FTC “primarily relies on evidence that is, in the Court’s view, somewhat stale in light of other evidence reflective of Neora’s recent operational practices.” – Judge Lynn

Referencing FTC regulations, Lynn explained that determining if a firm has agency over its sales associates partly depends on whether “a reasonable third party would believe the agent had authority to do a particular act” in a belief “traceable to a manifestation of the principal, are questions of fact.”

Additionally, FTC regulations allow that statements by an agent alone do not create apparent authority unless the agent’s conduct has been directed by the principal, according to the ruling.

“The Court concludes that there is insufficient evidence of an agency relationship between BPs and [Neora] – whether actual or apparent agency – to hold [it] responsible for any representations Neora’s BPs are alleged to have made,” Lynn wrote.

She rejected FTC attorneys’ argument that Neora controls its BPs by approving applications, disciplining and terminating them, prohibiting them from selling competing products and restricting them to using approved marketing materials.

Evidence was presented during the trial a year ago in Dallas, Lynn wrote, “that Neora does not control and has no right to control how much BPs work (if at all), how much they spend on their pursuit of the business opportunity, or how they exercise their choice of work activities.”

“Indeed, the Court finds that the fact BPs may elect to completely forgo the business opportunity and not participate at all is significant; Neora has no ability to enforce performance, let alone mandate how and when BPs conduct sales.”

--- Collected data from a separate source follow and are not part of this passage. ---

Simulation summary

compound & symmetry & case & functional & remark & result \\
\hline
15R-CSi & - & arsenic incorporated on the carbon sublattice (AsC) (site 2 of 5), site fraction 1/20 & DFT (PBEsol) & - & ΔE$_{sub}$ 3.86 eV \\
CGe$_4$Si$_2$Sn$_3$ & Imm2, orthorhombic & - & PET-OMat-S (machine-learned potential) & - & modulus of rigidity (Hill average) 39.02 GPa; VRH Young's modulus 96.80 GPa; maximum zone-centre vibrational frequency of the computational cell 715.3 cm^-1; formation energy referenced to the Imm2 phases of Si$_5$CGe$_4$ and Sn$_5$CGe$_4$ -15.81 meV/atom \\
ordered In$_{0.75}$Ga$_{0.25}$Se$_{0.5}$S$_{0.5}$ & P3m1, trigonal & aluminum incorporated on the gallium sublattice (AlGa), -3% biaxial strain in the (0001) plane, 1/4 doping & PET-OMat-S+D3(BJ) (machine-learned potential) & - & ΔE$_{sub}$ -0.24 eV \\
w-InN (10$\bar{1}$0) & - & 6.2 Å slab & DFT (PBE) & - & ionization potential 5.20 eV \\
RuPt & P-6m2 & (11-20) surface, 6.8 Å film & DFT (r2SCAN) & - & specific surface energy 2.47 J/m² \\
V2NbB2C & P-3m1 & - & DFT (PBE) & - & ΔE$_f$ -0.46 eV/atom \\
Ag$_2$AsKO$_4$ (1 0 0) & I$\bar{4}$2m, tetragonal & 14.7 Å slab & revPBE+D3(BJ) & - & conduction band minimum below the vacuum level 4.46 eV \\
S$_5$TeW$_3$ & Cm, monoclinic & - & PBE+D3(BJ) & - & electron band mass 0.49 m₀ \\
RuCo2 & P-3m1 & - & DFT-LDA & not the ground state & net magnetic moment μ 0.77 Bohr magnetons per atom \\
Cs$_2$F$_6$InSc & Fm$\bar{3}$m, cubic & - & DFT-LDA & doubtful: it includes the strain energy of another functional's geometry & ΔE$_f$ -3.25 eV/atom \\
YSc5N6 & Cmmm & (010) surface, 13.6 Å film & PET-MAD-S 1.6 (machine-learned potential) & - & specific surface energy 1.60 J/m² \\
ordered AlAs$_{0.5}$Sb$_{0.25}$P$_{0.25}$ & R3m, rhombohedral & neutral arsenic-site vacancy (VAs) (site 1 of 2), calculated in a cell of 32 atoms & DFT (PBE) & - & theoretical E$_{gap}$ (HOMO-LUMO) 0.000 eV \\
InGa3Al2N6 & P3m1 & C substituting for N (site 3 of 6), 1 in 18 & DFT (PBE) & - & lattice parameter along the a axis 3.237 Å; lattice parameter c 16.00 Å; avg. dopant–NN distance (4 neighbors) 2.074 Å; relative change in volume per atom 0.382 % \\
AlN & - & sheet & DFT-LDA & - & average in-plane Young's modulus of the sheet 115.4 N/m \\
ordered MgTe$_{0.5}$S$_{0.5}$ & P$\bar{4}$m2, tetragonal & - & DFT (PBE) & - & lattice parameter along the a axis 4.323 Å; lattice parameter c 6.046 Å \\
C$_5$Ta$_4$ (0 0 1) & I4/m, tetragonal & 8.8 Å slab & DFT (PBE) & - & mean nearest-neighbour distance 2.127 Å; vertical distance between the film's topmost and bottommost nuclei 7.009 Å; minimum distance between any two atoms 2.057 Å \\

‘Rigorous Compliance’ Gets Noticed

Villafranco, who wrote about the ruling in a Kelley Drye blog post on 29 September, considers Judge Lynn’s findings on Neora’s agency “really fascinating.”

john villafranco: “It's good news for an industry that has done a lot in recent years to promote good or best practices in the area of compliance and self-regulation of income claims.” Source: Kelley Drye & Warren

He said the FTC, as it has maintained in previous pyramid scheme litigations against direct sellers, argued that “if someone is in the field, who is an agent, or a distributor, and they're making false income claims, the FTC would contend that on an agency theory, the company is liable.”

“The judge just didn't buy that. She just wasn't convinced that the line between distributor and company had been crossed,” he said.

Also substantial in the ruling was that Lynn noted the FTC failed to provide evidence customers understood Neora brand partners were agents of Neora as well as that Neora’s defense included comprehensive information about its compliance program.

“She also credited efforts made by Neora in recent years to bolster its compliance efforts consistent with guidance from the FTC and guidance from industry, self-regulators like the Direct Selling Self-Regulation Counsel, in order to prevent their brand partners from making false income claims,” Villafranco said.

As Lynn wrote in the ruling: “the record reflects a concerted and consistent effort for [Neora] to inform and train BPs with the tools and knowledge to sell Neora products without making misleading income or product statements, and to find and correct missteps as they happened.”

Villafranco pointed out the ruling not only acknowledged Neora was careful not to guarantee any specific level of income, but that it had “taken steps to ensure that its BPs were not making lavish lifestyle claims.”  He added that the judge "also noted that Neora was careful to qualify its claims, through its income disclosure statement and other means,  so BPs understood the income they might earn would vary.” 

“The judge noted how the FTC, in its own guidance, has acknowledged that it's an absolute impossibility for any direct seller to monitor 100% of the claims that are being made in in the field by distributors. All of this contributed to the judge’s conclusion that the FTC did not establish that the company had made false and deceptive income and product claims,” he said.

“It’s good news for an industry that has done a lot in recent years to promote best practices in the area of compliance and self-regulation of income claims.”